Abraham Lincoln Birthplace National Historical Park
At Sinking Spring Farm in rural Kentucky, see where Abraham Lincoln was born. The future 16th president of the USA spent his first two years here, then moved to Knob Creek Farm about 13 kilometers away. First, see the educational exhibits and video at the Birthplace Unit visitors’ center, then walk up the steps to the memorial building. Inside is the re-creation of the humble, one-room cabin where Lincoln was born. It’s just a short distance to his boyhood home at Knob Creek. This is a must-visit site for history aficionados.
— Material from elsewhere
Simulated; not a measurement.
{"formula": "Ca6Al2N", "space_group": "I4/mmm", "property": "plasma frequency and Fermi velocity", "method": {"name": "r²SCAN", "program": "The DFT code and BoltzTraP2 26.3.1", "known_error": "In our tests on 28 metals, its plasma frequencies missed the measured ones by 13% in the median and were mostly too high, most of all in the magnets Fe and FeSn, at 1.7 and 2.6 times the measured."}, "notes": ["BoltzTraP2 interpolated the bands from 102 irreducible k-points. The sums over the Fermi surface are at 300 K, without spin–orbit coupling. The plasma frequency is Drude's, unscreened. All electrons are taken to have one mean free path λ, which isn't calculated. Correlations that make electrons heavier are left out.", "These are the figures of the magnetic order that is given, and can change much with that order.", "The remaining notes are on the crystal's structure and ground state.", "r²SCAN can give a metal moments that are too large, or that the real one lacks, and can choose the wrong order."], "structure": {"cell": {"a": 6.997, "c": 10.059}, "sites": [["Ca", "4e", 0, 0, 0.2364], ["Ca", "8h", 0.2389, 0.2389, 0], ["Al", "4d", 0, 0.5, 0.25], ["N", "2a", 0, 0, 0]], "relaxed_in": "r²SCAN", "starting_structure": "a calculated one from the Alexandria database"}, "values": {"plasma_frequency_eV": 3.42, "rms_fermi_velocity_1e5_m_per_s": 4.22, "resistivity_times_mean_free_path_1e-16_ohm_m2": 20.3, "lowest_plasma_frequency_eV": 3.16, "highest_plasma_frequency_eV": 3.54, "resistivity_times_mean_free_path_along_best_axis_1e-16_ohm_m2": 18.6, "resistivity_times_mean_free_path_along_worst_axis_1e-16_ohm_m2": 24.8, "spin_polarisation_of_current_percent": -36}, "ground_state": {"method": "r²SCAN", "program": "dft", "energy_above_hull_meV_per_atom": 6, "magnetic_order": "ferromagnetic", "kind_of_order_is_decided_in_this_method": false}, "notes_on_the_results": {"notes": ["The plasma frequency is 3.54 eV in the ab plane and 3.16 along c, with a root mean square of 3.42.", "The resistivity times λ is 18.6 × 10⁻¹⁶ Ω m² in the ab plane and 24.8 along c, with a harmonic mean of 20.3.", "The mean plasma frequency is 1.93 eV for the majority spin and 2.83 eV for the minority spin, which add in squares. In these sums the two spins have 0.41 and 0.28 states per eV and atom, with root-mean-square velocities of 3.10 and 5.44 × 10⁵ m/s. With one relaxation time, the current's spin polarisation is 36%, in favour of the minority spin."]}, "run_times": {"this_property": ["r²SCAN single point with band energies, 3 runs (9 atoms, 7×7×7 k-mesh, spin-polarised): from 18 s (bands at 40 k-points) to 23 s (bands at 320 k-points) on 16 vCPUs (AMD EPYC), summing to 61 s.", "BoltzTraP2, band interpolation and Boltzmann transport, 2 runs (9 atoms, 8 bands): 7 s (40 irreducible k-points) and 8 s (102 irreducible k-points) on 4 vCPUs (AMD EPYC).", "Together these used 17 vCPU-minutes."]}}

President Abraham Lincoln's boyhood home in Knob Creek
Cumberland Gap National Historical Park
For Native Americans, early explorers and intrepid migrants, Cumberland Gap was the main gateway to the western USA. Cumberland Gap National Historical Park preserves this incredible historical region with a variety of natural and man-made sites. Drive up to Pinnacle Overlook for stunning views of Kentucky, Virginia and Tennessee – it’s simply breathtaking in the fall. See an old pioneer settlement, take a guided cave tour and enjoy a long walk outside; there are 130 kilometers of hiking trails to explore. Don’t miss the educational exhibits and movie about early pioneers at the visitors’ center.
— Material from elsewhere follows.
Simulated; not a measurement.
{"formula": "TmPdGe", "space_group": "Imm2", "property": "plasma frequency and Fermi velocity", "method": {"name": "r²SCAN", "program": "Our DFT code and BoltzTraP2 26.3.1", "known_error": "In our tests on 28 metals, its plasma frequencies missed the measured ones by 13% in the median and were mostly too high, most of all in the magnets Fe and FeSn, at 1.7 and 2.6 times the measured."}, "notes": ["BoltzTraP2 interpolated the bands from 2002 irreducible k-points. The sums over the Fermi surface are at 300 K, without spin–orbit coupling. The plasma frequency is Drude's, unscreened. All electrons are taken to have one mean free path λ, which isn't calculated. Correlations that make electrons heavier are left out.", "The remaining notes are on the crystal's structure and ground state.", "Tm is calculated as trivalent, with its 4f electrons held in the core, so their moment and levels are left out. Its PAW file is pslibrary's, regenerated with an added f projector that was set by agreement with VASP."], "values": {"plasma_frequency_eV": 3.1, "rms_fermi_velocity_1e5_m_per_s": 4.4, "resistivity_times_mean_free_path_1e-16_ohm_m2": 26.3, "lowest_plasma_frequency_eV": 2.16, "highest_plasma_frequency_eV": 4.02, "resistivity_times_mean_free_path_along_best_axis_1e-16_ohm_m2": 14.7, "resistivity_times_mean_free_path_along_worst_axis_1e-16_ohm_m2": 48.3}, "structure": {"cell": {"a": 4.339, "b": 20.608, "c": 7.537}, "sites": [["Tm", "2a", 0, 0, 0], ["Tm", "2b", 0, 0.5, 0.0813], ["Tm", "4d", 0, 0.1669, 0.0736], ["Tm", "4d", 0, 0.3331, 0.9986], ["Pd", "4d", 0, 0.1047, 0.7059], ["Pd", "4d", 0, 0.2676, 0.3647], ["Pd", "4d", 0, 0.4273, 0.7105], ["Ge", "4d", 0, 0.0651, 0.38], ["Ge", "4d", 0, 0.2368, 0.6936], ["Ge", "4d", 0, 0.4073, 0.3781]], "relaxed_in": "r²SCAN", "starting_structure": "a calculated one from the Materials Project"}, "ground_state": {"method": "r²SCAN", "program": "our DFT code", "energy_above_hull_meV_per_atom": 0, "magnetic_order_without_4f_moments": "none"}, "notes_on_the_results": {"notes": ["The plasma frequency is 4.02 eV along a, 2.82 along c and 2.16 along b, with a root mean square of 3.10. On their own k-mesh, these sums have 0.35 states per eV and atom at the Fermi level.", "The resistivity times λ is 14.7 × 10⁻¹⁶ Ω m² along a, 39.5 along c and 48.3 along b, with a harmonic mean of 26.3."]}, "run_times": {"this_property": ["Our DFT code, r²SCAN single point with band energies, 11 runs (18 atoms, 200 k-points): from 30 s (bands at 48 k-points) to 2.8 min (bands at 667 k-points) on 16 vCPUs (AMD EPYC), summing to 18 min.", "BoltzTraP2, band interpolation and Boltzmann transport, 5 runs (18 atoms, 8 bands): from 4 s (48 irreducible k-points) to 29 s (2,002 irreducible k-points) on 4 vCPUs (Intel Xeon), summing to 50 s.", "Together these used 5.0 vCPU-hours."]}}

Mammoth Cave National Park
Mammoth Cave National Park is the world’s longest-known cave system. Well over 600 kilometers of underground caves have been explored, and you can visit them in Kentucky. There are many guided cave tours to choose from and they are almost guaranteed to fill up every time. Be sure to check the park’s schedule and reserve a spot in advance. On your visit, you’ll learn about indigenous Native American tribes, early explorers, local wildlife and geology. Hiking, biking, horseback riding, camping and watersports on the rivers are also available. Mammoth Cave is a UNESCO World Heritage Site and International Biosphere Reserve.